In 1958, 23 women built a house. From scratch. For a grade. Ed Loewenstein, the famed modernist architect, was teaching a course at the Woman’s College (now UNC Greensboro). The class description: Give home economics and art design majors “a real working knowledge of the problems they would face in making homes.” Loewenstein brought in professionals to assist, but the design, construction oversight, and decorating were all student-run. It was, according to Loewenstein expert Patrick Lee Lucas from the University of Kentucky, “a gargantuan project for a student.”
And yet, they pulled it off. Students dealt with new technology (Dishwashers! Garbage disposals!). Some of the women supervised construction crews. Others furnished the house with little in the way of a budget. “Students can ask for a lot of things adults can’t ask for,” Lucas says, “and usually can get them.”
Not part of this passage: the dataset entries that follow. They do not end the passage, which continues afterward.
First-principles data

| formula | system | functional | remark | binding energy Eb of the carbon 1s level with respect to the vacuum level of the surface without adsorbates (calibrated to one measured line) [eV] |
|---|---|---|---|---|
| a-SiO2 functionalized with OH at 4.1 groups/nm² | C atom (in a molecule with no bond to the surface; bonded to 3 H and C) of intact adsorbed HexSH, surface coverage 0.69 nm⁻² | HSE06 ΔSCF on r2SCAN+rVV10 geometries | its lab check passed, but had no case like this; one small patch, and a learned potential made the glass; the surface is metastable, as it has a lower form | 289.57 |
Ba₂Al₄Si₃As in P4̄m2, #115 | PBEsol | bulk modulus: 63 GPa
ZnHfN2 in I-42d | HSE06 | calculated band gap: 3.10 eV
AlB4N5 in I-4, +4.5% biaxial strain in the (001) plane, other dimensions held | DSH | calculated smallest direct gap: 6.985 eV
WS3 in P21/c | r²SCAN | calculated smallest direct gap: 1.102 eV
NbReSe₂Te₂ in P3m1, #156 | optB88-vdW | volume: 24.3 Å³ per atom
magnesium zirconium trioxide (MgZrO₃) in R3̄, #148 | r²SCAN | volume: 11.6 Å³ per atom
V₆PdSb in Pm3̄, #200 | LDA | density of states within about 0.2 eV of the Fermi level: 1.813 states/eV per atom | largest spin moment on one atom: 0.000 μB
RbK₂NaCl₄ in P2/m, #10 | r²SCAN | mean electron mass: 0.44 electron masses
Mg₂CoAl₃ in P6₃/mmc, #194 | PET-OMat-S (machine-learned potential) | elastic constant C44: 52.33 GPa | Poisson's ratio (Hill average): 0.257 | longitudinal speed of sound in a polycrystal: 6.815 km/s | transverse speed of sound in a polycrystal: 3.900 km/s | elastic Debye temperature: 509.1 K
InAl₂P₃ in Imm2, #44, at p = 3 GPa | DD-RSH-CAM | calculated band gap: 2.23 eV
Cu₂ZnCl₄ in P4̄2m, #111 | LDA | elastic constant C33: 43.82 GPa | elastic constant C44: 18.77 GPa | highest zone-centre vibration of the computed cell: 299.2 cm⁻¹ | Poisson's ratio (Hill average): 0.366 | longitudinal speed of sound in a polycrystal: 3.566 km/s | transverse speed of sound in a polycrystal: 1.640 km/s
SrScIn in P4/nmm | PBEsol | elastic constant C33: 53.74 GPa | elastic constant C44: 17.70 GPa | Drude plasma energy (mean over directions): 1.545 eV | Drude plasma energy (in the basal plane): 1.556 eV | Drude plasma energy (along c): 1.522 eV | resistivity times mean free path, ρλ (mean over directions): 53.80 10⁻¹⁶ Ω m²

The groundbreaking in Greensboro’s Irving Park neighborhood attracted a lot of attention. Duke Power gave the home an award for electrical excellence. WUNC-TV broadcast the dedication. The governor’s wife cut the ribbon. The college called it the Commencement House, on account of the fact that many of the students were seniors.
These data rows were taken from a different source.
Computed values

| Crystal | Symmetry | Theory | Remark | Total-energy difference E − E_Pbca [meV per atom] |
|---|---|---|---|---|
| WO3 | Pm-3m | PBEsol | doubtful: it includes the strain energy of another functional's geometry | 33.34 |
First-principles data

[HSE] rutile tin dioxide (P42/mnm), +3% equibiaxial strain in (100), other strain components zero (remark: without LO-TO splitting): highest Γ-point phonon frequency = 707 1/cm; vs expt.: unstrained SnO2 (rutile, P42/mnm): highest zone-centre phonon 782 cm⁻¹ (single crystal, B2g, Raman active)
[vdW-DF3-opt1] zinc-blende ZnS, uniaxial [001] strain of +2%: volume per atom = 19.4 Å3/atom; vs expt.: unstrained ZnS (F-43m): volume 19.78 Å³/atom (diffraction)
Calculated properties

[r2SCAN+U] trigonal HgCrAsO6 (P312): magnetic moment per atom = 0.11 Bohr magnetons per atom
[r2SCAN+U] monoclinic MnFeSi2O6 (C2/c): Si–O nearest-neighbor distance = 1.61 angstrom, Fe–O nearest-neighbor distance = 1.96 angstrom, Mn–O nearest-neighbor distance = 2.13 angstrom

The house was praised as modern, although the instructors told the students that “it should not be so radical as to make it unmarketable.” Hence, it was built to be sold for around $30,000 (roughly a quarter-million dollars today) and was made from cypress and reclaimed brick, with a carport, foyer, balcony, three bedrooms, and two baths. Soon after its completion, the Commencement House sold, and a family moved in. It was torn down in 2010 to make room for condos on Elm Street, but for decades, it stood, even after its story faded, being exactly the thing that it was built to be: a home.